Work request: In the records below, find the line holding "Hf-on-Ir antisite, 32-atom" and the line holding "gap 3.94 eV |". Set down both, with every line between them, exactly.

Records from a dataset
With r2SCAN, we obtain for Hf3N4 [R-3m] a shear modulus of 72.1 GPa, a Young's modulus of 195 GPa, a Poisson ratio of 0.36, a density of 11.7 g/cm³, a hydrostatic bulk modulus of 219 GPa and a universal anisotropy index of 9.0. Experiment gives Hf3N4 (cubic (c-Hf3N4), I-43d) a density of 13.06 g/cm³. Experiment gives Hf3N4 (cubic Th3P4 type, I-43d) a bulk modulus of 250 GPa (approximate, preliminary, pressure derivative fixed at 4).

With r2SCAN, we obtain for VW7 [P4/mmm, #123] a shear modulus of 146 GPa, a Young's modulus of 377 GPa, a Poisson ratio of 0.29, a density of 17.8 g/cm³, a hydrostatic bulk modulus of 305 GPa and a universal anisotropy index of 0.06.

With r2SCAN, we obtain for europium(II) carbonate [Pnma, #62] a shear modulus of 31.9 GPa, a Young's modulus of 82.6 GPa, a Poisson ratio of 0.29, a density of 5.49 g/cm³, a hydrostatic bulk modulus of 63.0 GPa and a universal anisotropy index of 0.47.

With r2SCAN, we obtain for Al2La3Zn [P4/mmm, #123] a shear modulus of 27.7 GPa, a Young's modulus of 70.0 GPa, a Poisson ratio of 0.26, a density of 5.43 g/cm³, a hydrostatic bulk modulus of 49.2 GPa and a universal anisotropy index of 1.5.

Calculations on AlSe [R3m] with r2SCAN+rVV10 yield a shear modulus of 19.0 GPa, a Young's modulus of 47.2 GPa, a Poisson ratio of 0.24, a density of 3.52 g/cm³, a hydrostatic bulk modulus of 25.4 GPa and a universal anisotropy index of 3.5.

With r2SCAN, we obtain for HfMg2O4 [C2/m, #12] a shear modulus of 64.9 GPa, a Young's modulus of 169 GPa, a Poisson ratio of 0.30, a density of 5.42 g/cm³, a hydrostatic bulk modulus of 141 GPa and a universal anisotropy index of 1.3.

With r2SCAN+rVV10, we obtain for Nb3SbTe3 [P6_3/m, #176] a shear modulus of 41.5 GPa, a Young's modulus of 104 GPa, a Poisson ratio of 0.26, a density of 7.25 g/cm³, a hydrostatic bulk modulus of 70.7 GPa and a universal anisotropy index of 0.72.

Calculations on AgAl2Zn2 [R-3m, #166] with r2SCAN yield a shear modulus of 39.3 GPa, a Young's modulus of 104 GPa, a Poisson ratio of 0.32, a density of 6.24 g/cm³, a hydrostatic bulk modulus of 96.9 GPa and a universal anisotropy index of 0.51.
Calculated properties

compound  space group  case  theory  γ_surf [J m-2]
L21 AlAu₂Sc  -  (111) surface  DFT-LDA  1.5
Cu₇Zn₁₆Zr₆  Fm3̄m  (311) surface  DFT (r2SCAN)  1.8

Calculations on half-Heusler HfNiSi with DFT (PBEsol) yield a formation energy of -0.86 eV per atom.
With WC, we obtain for Hf4ZrC5 in I4/mmm (remark: doubtful: it includes the strain energy of another functional's geometry) a formation energy of -1.00 eV per atom.
With DFT (PBE), we obtain for ZnSiCl6 in P3 a formation energy of -0.92 eV per atom.
With PET-MAD-S 1.6 (machine-learned potential), we obtain for Cu2ZnTiS4 in I-42m a formation energy of -0.93 eV per atom.
Calculations on ZnSnBi2 in R3m with DFT (r2SCAN) (remark: doubtful: it includes the strain energy of another functional's geometry) yield a formation energy of 0.07 eV per atom.
Calculations on Ag2HgGe in F-43m with DFT (PBEsol) yield a formation energy of 0.18 eV per atom.
With DFT (r2SCAN), we obtain for TaW3Se6Te2 in Pm (remark: doubtful: it includes the strain energy of another functional's geometry) a formation energy of -0.54 eV per atom.
With MACE-MPA-0 (machine-learned potential), we obtain for WCrAlC in P63mc a formation energy of -0.17 eV per atom.
With r²SCAN+rVV10, we obtain for In6P3AsSb2 in Pm (remark: doubtful: it includes the strain energy of another functional's geometry) a formation energy of -0.26 eV per atom.
With DFT (LDA), we obtain for Ba2TiRuO6 in P4/mmm a formation energy of -2.86 eV per atom.
With PBE+D3(BJ), we obtain for β-trimagnesium diarsenide in P-3m1 a formation energy of -0.62 eV per atom. In experiments on Mg3As2 (phase not stated), the formation enthalpy is -371.5 kJ/mol (298 K).
With SevenNet-l3i5 (machine-learned potential), we obtain for HfTi2GeO8 in Pmmm a formation energy of -2.75 eV per atom.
With PBEsol, we obtain for Pd2GeSi (Pmc21) (+1.8% shear strain between [001] and [100]) a calculated bandgap of 0.00 eV. Calculations on BaAlPb (P-6m2) with r2SCAN yield a lowest zone-center optical phonon frequency (negative if imaginary) of -62.19 cm-1.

Task: estimate the transition-state theory on rev-vdW-DF2//r2SCAN+rVV10 result for the reaction HfCl3* → HfCl2* + Cl* (further dissociation; following HfCl4 → HfCl3* + Cl*; the grafted Hf is bonded to three O of the surface) on bare α-Al₂O₃ surface with (0001) orientation (1.37 nm² simulation cell) (remark: not checked against measurements; a lower path may exist).
Answer: log10 of the rate constant of crossing the barrier in s⁻¹ (from the start of the path, 100 °C) -16.9, log10 of the rate constant of crossing the barrier in s⁻¹ (from the start of the path, 200 °C) -10.7, log10 of the rate constant of crossing the barrier in s⁻¹ (from the start of the path, 300 °C) -6.6 and log10 of the rate constant of crossing the barrier in s⁻¹ (from the start of the path, 400 °C) -3.7

Task: estimate the optB88-vdW//r2SCAN+rVV10 result for the reaction [C6H6N]* + MoCl5 → Cl* + [C6H6N]MoCl4 at a full inhibitor layer of aniline (bound by aniline + OH* → C6H6N* + H2O; 4.2 per nm²) on amorphous HfO2 with 6.7 OH per nm² (1.19 nm² cell) (remark: not checked against measurements; from a constrained structure, not a true saddle; one patch of a glass that a learned potential made).
Answer: transition-state energy (relative to the separated reactants) 0.20 eV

First-principles data

crystal  symmetry  system  theory  density of states within about 0.4 eV of the Fermi level [states/eV per atom]
MoN6Sc5  C2/m  -  r²SCAN+SOC  0.379
Ag4Sr  I4/mmm  neutral vacancy on the Ag sublattice (8-fold site), 25-atom host supercell  optB86b-vdW  0.351
Mo3TiV8  P3m1  Ta on the Mo site (next to 3 Mo, 1 Ti and 12 V), 1 out of 9  HSE06  0.469
BaGeNi  Cmce  -  optPBE-vdW  0.729
HfZrMoIr  F-43m  neutral Hf-on-Ir antisite, 32-atom cell  AM05  0.686
BiP2Sr4  I-42d  Ba on the Sr site, 1 out of 16  r2SCAN  0.756
Ni2TeY5  Fmmm  Se on the Te site, 1 out of 4  LDA  1.022
Cu3Ge  P6_3/mmc  Ni on the Cu site, 1 out of 18  PBEsol  0.316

Computed values

| Compound | Symmetry | Case | expt. | Functional | Result |
|---|---|---|---|---|---|
| strontium | P6₃/mmc, no. 194 | - | - | PBEsol | lowest optical phonon frequency at Γ (imaginary shown as negative) 29.05 cm⁻¹ |
| CuScO2 | R-3m | on the lattice of CuInO2 | unstrained CuScO2 (3-layer polytype, R-3m): optical gap = 3.88 eV (powder, UV-vis absorption spectra) | GW (G₀W₀@PBE) | computed band gap 3.43 eV |
| SrMgTe₂ | P4/mmm, no. 123 | - | - | PBEsol | second-order elastic constant C44 16.22 GPa; ν_H 0.255; longitudinal wave velocity of the polycrystalline aggregate 3.854 km s⁻¹; shear sound speed (polycrystalline) 2.210 km s⁻¹; θ_D from elastic constants 231.0 K |
| ZrMoN₂ | P6̄m2, no. 187 | - | - | SCAN | formation energy per atom -1.03 eV atom⁻¹ |
| Cd₄Se₂STe | Pmm2, no. 25 | uniaxial strain ∥ [100]: +3% | - | r2SCAN | energy difference ΔE with respect to the unstrained lattice 3.330 meV per atom; σ_uniaxial (tensile > 0) 1.264 GPa |
| 21R-SiC | R3m | - | SiC (alpha, wurtzite, P63mc): electron mass = 0.6 m_e (300 K) | GFN1-xTB (tight binding) | electron effective mass 0.57 m0 |
| InAl₂N₃ | Cmc2₁, no. 36 | (001)-plane biaxial strain: -1% | - | GLLB-SC | computed band gap 3.94 eV |
| Na₂La₂Si₃O₁₀ | I4/mmm, no. 139 | - | - | r2SCAN | V/N 10.7 Å³/atom |
| HfTi₂TaO₈ | Pm, no. 6 | - | - | r2SCAN | density of electronic states g(E) within roughly 0.4 eV on either side of the Fermi level 0.260 states/eV per atom; spin polarisation of the electronic states near the Fermi level 73.05 %; highest spin moment of any atom 0.362 μ_B |
| tetragonal SRO327 | - | (100)-plane biaxial strain: -1.5% | unstrained Sr3Ru2O7 (I4/mmm): volume = 12.96 Å³/atom (diffraction) | PET-OMat-S (machine-learned potential) | V/N 13.2 Å³/atom |
| Ag₅NiSn₂ | Pmm2, no. 25 | - | - | PBE | V/N 18.3 Å³/atom |
| TiNbN₂ | P4/mmm, no. 123 | (001)-plane biaxial strain: +1.5% | - | PBE | strain along the (001) plane normal -0.547 % |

Answer to this exercise:
HfZrMoIr  F-43m  neutral Hf-on-Ir antisite, 32-atom cell  AM05  0.686
BiP2Sr4  I-42d  Ba on the Sr site, 1 out of 16  r2SCAN  0.756
Ni2TeY5  Fmmm  Se on the Te site, 1 out of 4  LDA  1.022
Cu3Ge  P6_3/mmc  Ni on the Cu site, 1 out of 18  PBEsol  0.316

Computed values

| Compound | Symmetry | Case | expt. | Functional | Result |
|---|---|---|---|---|---|
| strontium | P6₃/mmc, no. 194 | - | - | PBEsol | lowest optical phonon frequency at Γ (imaginary shown as negative) 29.05 cm⁻¹ |
| CuScO2 | R-3m | on the lattice of CuInO2 | unstrained CuScO2 (3-layer polytype, R-3m): optical gap = 3.88 eV (powder, UV-vis absorption spectra) | GW (G₀W₀@PBE) | computed band gap 3.43 eV |
| SrMgTe₂ | P4/mmm, no. 123 | - | - | PBEsol | second-order elastic constant C44 16.22 GPa; ν_H 0.255; longitudinal wave velocity of the polycrystalline aggregate 3.854 km s⁻¹; shear sound speed (polycrystalline) 2.210 km s⁻¹; θ_D from elastic constants 231.0 K |
| ZrMoN₂ | P6̄m2, no. 187 | - | - | SCAN | formation energy per atom -1.03 eV atom⁻¹ |
| Cd₄Se₂STe | Pmm2, no. 25 | uniaxial strain ∥ [100]: +3% | - | r2SCAN | energy difference ΔE with respect to the unstrained lattice 3.330 meV per atom; σ_uniaxial (tensile > 0) 1.264 GPa |
| 21R-SiC | R3m | - | SiC (alpha, wurtzite, P63mc): electron mass = 0.6 m_e (300 K) | GFN1-xTB (tight binding) | electron effective mass 0.57 m0 |
| InAl₂N₃ | Cmc2₁, no. 36 | (001)-plane biaxial strain: -1% | - | GLLB-SC | computed band gap 3.94 eV |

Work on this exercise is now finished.